• _Supplied passage_
<<<<
But on the bright side...

I still can't forget the time that old washing machine almost ate my brother.

It was an anachronistic throwback of a washing machine I remember so well. And this antiquated piece of machinery was responsible for the single-most traumatic experience of my young life, other than maybe when the monkey attacked cousin Mike...but that's another story.

If you think Hansel & Gretel was scary, wait, 'til you hear this!

Built sort of like a primitive version of R2D2, it consisted of a tub mounted on legs with two wringers mounted over the tub and driven by a belt which ran the agitator as well as the wringers. Wet, soggy clothes were fished from the tub and fed by hand through the wringers squeezing the water out of the wet clothes, which were then hung out on a solar-powered clothesline to complete. Such was the technology at our house in the mid-sixties.

New & improved!

It's hard to imagine this machine being on the cutting edge of technology at any time but I suppose somewhere, some housewife saw it in a Sears & Roebuck catalogue and told her husband he had better buy it for her or he could wash his own clothes down at the creek. Compared to the old washboard, this must have been a marvel of technology. I realize some of you may have to 'google this' to see what I'm talking about. Prepare for culture shock!
>>>>
• _Apply what you read_
1. Using the washing machine story above, explain in one sentence why the clothes were fed through the wringers.
2. Answer these questions from the washing machine story.
(a) Whom did the monkey attack?
(b) What drove both the agitator and the wringers?
(c) In which catalog does the narrator suppose a housewife saw the machine?

• _Dataset extract_
<<<<
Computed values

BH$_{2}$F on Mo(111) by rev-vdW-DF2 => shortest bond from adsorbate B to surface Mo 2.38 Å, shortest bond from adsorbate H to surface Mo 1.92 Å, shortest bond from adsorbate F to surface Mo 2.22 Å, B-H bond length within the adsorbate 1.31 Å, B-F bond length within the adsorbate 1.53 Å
>>>>
<<<<
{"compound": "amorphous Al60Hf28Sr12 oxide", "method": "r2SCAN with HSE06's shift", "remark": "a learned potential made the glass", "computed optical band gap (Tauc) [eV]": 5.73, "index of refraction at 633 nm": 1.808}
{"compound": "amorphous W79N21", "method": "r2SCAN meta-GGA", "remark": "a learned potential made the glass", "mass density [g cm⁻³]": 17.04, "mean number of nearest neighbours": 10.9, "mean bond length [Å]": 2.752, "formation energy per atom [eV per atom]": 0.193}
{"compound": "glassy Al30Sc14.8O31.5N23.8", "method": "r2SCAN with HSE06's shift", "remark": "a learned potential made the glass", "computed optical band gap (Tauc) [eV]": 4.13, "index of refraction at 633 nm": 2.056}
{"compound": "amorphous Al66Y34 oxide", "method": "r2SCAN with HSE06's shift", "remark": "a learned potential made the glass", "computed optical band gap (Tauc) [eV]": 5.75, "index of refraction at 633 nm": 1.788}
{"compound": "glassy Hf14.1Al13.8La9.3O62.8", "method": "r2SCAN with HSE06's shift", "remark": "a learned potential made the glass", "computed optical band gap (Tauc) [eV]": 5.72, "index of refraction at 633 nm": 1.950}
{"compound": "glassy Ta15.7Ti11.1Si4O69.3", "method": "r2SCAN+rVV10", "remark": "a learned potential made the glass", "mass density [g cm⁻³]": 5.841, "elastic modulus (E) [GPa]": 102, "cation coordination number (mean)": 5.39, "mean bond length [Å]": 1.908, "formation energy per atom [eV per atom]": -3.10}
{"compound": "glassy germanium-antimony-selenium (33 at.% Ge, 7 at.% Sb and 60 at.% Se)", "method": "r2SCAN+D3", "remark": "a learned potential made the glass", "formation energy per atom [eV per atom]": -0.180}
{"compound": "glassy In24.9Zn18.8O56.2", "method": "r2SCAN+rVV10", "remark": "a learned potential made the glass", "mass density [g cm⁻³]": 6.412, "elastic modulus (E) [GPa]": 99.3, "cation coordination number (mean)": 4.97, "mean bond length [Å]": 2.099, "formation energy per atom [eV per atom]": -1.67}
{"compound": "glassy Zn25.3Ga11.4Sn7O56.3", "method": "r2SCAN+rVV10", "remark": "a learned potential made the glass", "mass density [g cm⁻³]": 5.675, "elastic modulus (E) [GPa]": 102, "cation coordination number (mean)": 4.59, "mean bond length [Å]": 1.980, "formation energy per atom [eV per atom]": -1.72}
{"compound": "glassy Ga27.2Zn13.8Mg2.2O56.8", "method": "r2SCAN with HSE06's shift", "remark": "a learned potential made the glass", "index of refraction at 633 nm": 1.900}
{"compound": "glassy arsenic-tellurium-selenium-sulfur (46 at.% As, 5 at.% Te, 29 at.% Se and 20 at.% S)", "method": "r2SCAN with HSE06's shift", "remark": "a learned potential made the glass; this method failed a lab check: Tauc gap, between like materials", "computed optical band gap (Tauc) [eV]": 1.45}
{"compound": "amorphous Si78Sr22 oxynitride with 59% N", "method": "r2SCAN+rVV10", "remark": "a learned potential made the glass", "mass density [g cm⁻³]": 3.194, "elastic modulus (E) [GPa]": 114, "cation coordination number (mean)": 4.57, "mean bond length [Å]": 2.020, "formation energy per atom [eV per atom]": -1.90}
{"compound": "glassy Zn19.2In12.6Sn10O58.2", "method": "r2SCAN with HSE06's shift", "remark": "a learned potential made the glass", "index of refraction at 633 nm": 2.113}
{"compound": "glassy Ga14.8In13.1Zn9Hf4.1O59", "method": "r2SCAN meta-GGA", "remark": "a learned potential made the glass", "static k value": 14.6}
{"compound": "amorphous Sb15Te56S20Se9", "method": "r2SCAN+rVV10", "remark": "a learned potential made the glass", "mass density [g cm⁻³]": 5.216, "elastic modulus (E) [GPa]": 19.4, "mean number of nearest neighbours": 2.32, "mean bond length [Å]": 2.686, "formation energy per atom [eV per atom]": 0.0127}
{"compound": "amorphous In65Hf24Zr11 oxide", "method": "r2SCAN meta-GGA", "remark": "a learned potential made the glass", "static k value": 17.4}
>>>>
• _Answer set_
1. The clothes came out of the tub wet and soggy, so they were fed through the wringers to squeeze the water out before they were hung on the clothesline.

2.
(a) Cousin Mike.
(b) A belt.
(c) A Sears & Roebuck catalog.